I love this description on why some people write:
“The spurs to writing are infinite, as you must know. Some people write as a protest against the imperfect world and all they’ve suffered in it. Some people write out of love of the world – poets chiefly – praising it. (Do you know the poem of Elinor Wylie on the earth, ending up “I kiss the scars upon its face”?). Katherine Mansfield wrote driven by illness and death, feeling she must capture life in writing. Proust wrote in the same way to recapture the past. (Everything changes, everything passes – except art.) Chekhov and Tolstoy wrote out of love and compassion for human beings (Chekhov was a compassionate doctor as well – Tolstoy, a reformer), etc.
I think, too, that women write for different reasons than men.
It seems to me that some women often write out of an excess of the mother instinct in them. They write to give more milk-of-human kindness and more wisdom and more insights than their children can take.
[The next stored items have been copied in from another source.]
Compound & Theory & Remark & Electron barrier from the first layer into the second [eV] \\
\hline
Zn0.6875Cd0.3125Se/Zn0.8125Cd0.1875Se0.5625Te0.4375 on MgS0.4375Se0.5625(001) & ML-HSE06 with spin–orbit coupling & this method failed a lab check & 0.38 \\
Zn$_{0.375}$Cd$_{0.625}$Se/In$_{0.6875}$Al$_{0.125}$Ga$_{0.1875}$As$_{0.5}$P$_{0.5}$ heterojunction grown on GaSb(001) & ML-HSE06 with spin–orbit coupling & this method failed a lab check & -0.03 \\
Si0.5Ge0.5/Ge on InP(001) & ML-HSE06 with spin–orbit coupling & this method failed a lab check & 0.13 \\
Al0.25Ga0.75As/Al0.125Ga0.875As on Ge(110) & ML-HSE06 with spin–orbit coupling & this method failed a lab check & -0.11 \\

They write for other “children” in the world. (And I don’t mean literal “children” waiting for child stories.) They have garnered a certain amount of honey in their hives – more than enough for the family around them – and they must go on giving it to the wider world because it is in their nature to give.
I think one must distinguish between the incidental accidents that turn one to writing and the deep inner spurs to writing that lead one on, no matter what the accidents of one’s life.
I would write even if I published nothing. I wrote for years in diaries and notebooks and poems before I published anything. I believe I write to analyze, clarify, understand and perceive life. I write in order to see more clearly. If I did not write, I would be blind and deaf – as well as dumb. It is my lens through which to see myself and the world”.
Writing is a glass bottomed bucket through which one looks to the still world below the ruffled surface of the waves. It is a blind man’s stick with which I tap my way along the pavement. It is also my keel, which keeps me steady in choppy waters and gives me direction”.
So well said Ann Morrow Lindbergh. If you were still on this planet, I would definitely want to meet you.